Strollers in Portland's Overlook Park last week were treated to a spirited softball game between the seriously outfitted, color-coordinated Magoo's tavern team and a rather loosely organized, jeans-clad Mall 205 squad. But it was the 205s who boasted the only player ever to have appeared on an official baseball card. That was for Larry Colton's six-week sojourn in the majors as a pitcher for the Philadelphia Phillies in 1968.
"I was called up early in the season, from San Diego in the Pacific Coast League, and made one appearance, in Cincinnati," says the 205s' current rightfielder. A few weeks later he was jumped by three drunks after a game in San Francisco. "They were just looking for a fight, and I got beaten up. It was the only fight I've ever been in. They separated my left shoulder and I spent the season on the disabled list. Then I got sent down and traded. The rest, as they say, is history."
Colton, whose account of his last professional game begins on page 120, grew up in Los Angeles and played basketball and baseball at Westchester High. Then, at Berkeley, he was a shortstop, rightfielder and pitcher on a team that included Mike Epstein, later a major league first baseman, Rich Nye, who would become a pitcher for the Cubs, and Craig Morton, who forsook hardball for football and took Denver to the 1978 Super Bowl.

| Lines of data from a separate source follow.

According to r²SCAN, Mn substituting for Cr in WCr4Al (F-43m) (1 in 16) has a unit-cell edge length a of 6.713 Å, a mean dopant–neighbour distance over the 6 closest atoms of 2.371 Å and a volumetric strain based on volume per atom of -0.336 %.
According to PBEsol+D3(BJ), tetragonal Au₂Sr₄BaO₈ (I4/mmm, #139) (remark: doubtful: it includes the strain energy of another functional's geometry) has an E_mix (ref. Ba₅Au₂O₈ and Sr₅Au₂O₈, both I4/mmm) of -6.431 meV/atom.
According to PBEsol, tetragonal ordered Mg₀.₅Zn₀.₅Pd (P4/mmm, #123) has a K0 of 134 GPa.
According to LDA, the (112̄0) facet of hexagonal GaZr₄PN₂ (P6̄m2, #187) (6.6 Å thick film) has a mean density of states in a window of roughly ±0.2 eV centred on EF of 0.564 states/eV per atom.
At the r²SCAN level, monoclinic CrW₃Ta₂N₆ (C2/m, #12) shows a mean density of states in a window of roughly ±0.4 eV centred on EF of 0.386 states/eV per atom.
At the PET-MAD-S 1.6 (machine-learned potential) level, a Sb substitutional on Te (next to 6 Pb) in rhombohedral SnPb₃Se₂Te₂ (R3m, #160) (1 in every 8 substituted) shows a substitution energy E_sub of 0.99 eV.
According to optPBE-vdW, a neutral Sn vacancy (next to 3 Cu) in triclinic Sn₃CuSr₃ (P1̄, #2) (28-atom cell, chemical potentials of the pure elements) (remark: doubtful: it includes the strain energy of another functional's geometry) has an E_f of 1.51 eV.
According to r²SCAN, Zn4SSe2Te (Amm2) has a K0 of 63 GPa.
According to HSE06, the (100) surface of CsCl2 (I4/mmm) (9.4 Å film) has an electron affinity of 3.01 eV.
At the PBEsol level, the (001) facet of orthorhombic La₂Mg (Cmcm, #63) (14.3 Å thick film) (remark: doubtful: the cells may differ in a second way, such as a distortion that only some of them made, so their differences needn't come from the stated change) shows a γ_surf of 0.84 J/m².
At the HSE06 level, a film with its surfaces parallel to the (001) planes of Ga₂Zn₂Au₅ (thickness t ≈ 10 Å (ordered-cell indices), Cu substitution at the outermost Au sites) shows a mean density of states in a window of roughly ±0.2 eV centred on EF of 0.226 states/eV per atom.
According to r²SCAN, Cu2Ga6AsP3Te4 (Fmm2) (remark: doubtful) has an average electron effective mass of 0.18 m_e.
At the PBE0 level, BeCd4S2Te3 (Cm) shows a theoretical Eg of 1.59 eV.
According to r²SCAN, monoclinic ordered LiGaSe₁.₅S₀.₅ (C2, #5) has a lowest photon energy hν with α ≥ 10 μm⁻¹ of 3.527 eV, a R at 589 nm of 18.51 %, an index of refraction at 589 nm of 2.510, a k at 589 nm of 0.000, an index of refraction at 193 nm of 2.346 and a k at 193 nm of 1.712.
At the OFR2 level, a Ca substitutional on K in tetragonal ordered Rb₀.₅K₀.₅MgBi (P4mm, #99) (1 in every 4 substituted) shows a theoretical widest gap in the density of states around EF of 0.438 eV and a theoretical electronic gap between occupied and empty levels of 0.000 eV.
According to r²SCAN, a Mg substitutional on Ti in AlTi₂C MAX phase (1 in every 16 substituted) has a substitution energy E_sub of 2.52 eV.
According to LAK, cubic LaK₂O₆At (Fm3̄m, #225) has an average electron effective mass of 0.44 m_e.
According to HSE06, Cd substituting for Ga (site 3 of 4) in InGa2P3 (P3m1) (1 in 12) (remark: doubtful: it includes the strain energy of another functional's geometry) has a substitution energy E_sub of 1.70 eV.
At the r²SCAN+rVV10 level, a neutral O interstitial in TiMn2O6 (P-31m) (27-atom cell, from the pure elements) (remark: not the ground state; doubtful: it includes the strain energy of another functional's geometry) shows an E_f of 3.32 eV.
At the WC level, tetragonal Au₃Mg₂Ca (P4/mmm, #123) shows a mean density of states in a window of roughly ±0.4 eV centred on EF of 0.376 states/eV per atom.
According to r²SCAN, monoclinic Al₆BeP₂As₅ (C2, #5) (closely spaced dopants) has a unit-cell edge length a of 5.553 Å, a unit cell dimension b of 38.70 Å, a c of 5.571 Å and a minimum Be–Be separation of 3.649 Å.
At the r²SCAN+rVV10 level, MgY2CoO6 (R-3) (remark: doubtful: the run may have ended in a false, metastable or unconverged electronic or spin state) shows a mean density of states in a window of roughly ±0.2 eV centred on EF of 0.494 states/eV per atom, a spin polarization near EF of -100 % and a largest on-site spin moment of 0.751 μB.
According to r²SCAN+SOC, tetragonal BiZrSc (P4/nmm, #129) has a formation energy per atom of -0.57 eV per atom.
According to r²SCAN, the (101̄1) facet of hexagonal Mn₃Ge (P6₃/mmc, #194) (9.0 Å thick film) has a mean density of states in a window of roughly ±0.2 eV centred on EF of 0.722 states/eV per atom, a spin polarization near EF of -38.06 % and a largest on-site spin moment of 4.087 μB.
At the rev-vdW-DF2 level, YAgAl2 (C2/m) shows a mean density of states in a window of roughly ±0.4 eV centred on EF of 0.521 states/eV per atom.
According to r²SCAN-L, the (001) facet of tetragonal RhTi₂ (I4/mmm, #139) (19.4 Å thick film) (remark: doubtful: it includes the strain energy of another functional's geometry) has a γ_surf of 2.72 J/m².
According to HSE06, a neutral Zn-on-Hf antisite defect in tetragonal ordered Hf₀.₅Zr₀.₅Zn (P4/mmm, #123) (32-atom cell, chemical potentials of the pure elements) (remark: doubtful: it includes the strain energy of another functional's geometry) has an E_f of 0.56 eV.
At the MACE-MPA-0 (machine-learned potential) level, the (112̄0) facet of rhombohedral ordered MgSe₀.₅Te₀.₅ (R3̄m, #166) (10.0 Å thick film) shows a γ_surf of 0.45 J/m².
According to rev-vdW-DF2, a Nb substitutional on Ta (site 1 of 4) in cubic WTa₁₅ (Pm3̄m, #221) (1 in every 30 substituted) (remark: doubtful: it includes the strain energy of another functional's geometry) has a substitution energy E_sub of 0.02 eV.
At the PET-OMat-S (machine-learned potential) level, rhombohedral In₄CdP₄Se (R3m, #160) shows a K0 of 55 GPa.
At the r²SCAN level, tetragonal Cu₂Pd₃ (I4/mmm, #139) shows a cell volume per atom of 13.6 Å3/atom.
According to r²SCAN, the (010) facet of orthorhombic Zr₃S (Cmcm, #63) (5.0 Å thick film) has an average nearest-neighbor distance of 2.667 Å, a slab thickness between the outermost nuclei of 3.527 Å and a closest atom–atom distance of 2.602 Å.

"I graduated in 1965, just when Berkeley was starting to get hot, with the free speech movement and political activism," he said. Such stirrings may help to explain his hobby of collecting startling headlines and taping them on the bathroom walls in his house.
"My favorite is NIXON RESIGNS."
For the last 10 years Colton has divided his time between teaching high school English in Portland and writing, mostly for local newspapers and magazines. Regular readers of Willamette Week have enjoyed his satirical features for the past five years and he does occasional columns on a wide variety of topics for The Oregonian. In 1976 and 1977 he stopped teaching to write Idol Time, a book about the championship season of the Portland Trail Blazers. "About seven books came out at once," he recalled. "Talk about Blazermania!" At the moment he is at work on a second book, a novel.
And playing softball in Overlook Park. Though the 205s were defeated by Magoo's last week, Colton had three singles and a walk in four times at bat. In the season opener a week earlier he had a home run, a triple and a double in three at bats.
"We have signals, but I don't know them," he says somewhat apologetically. "I'm not in the league to bunt, and after four broken ankles, I'm sure as heck not going to steal. Anyway, who needs signals? I'm batting 1.000."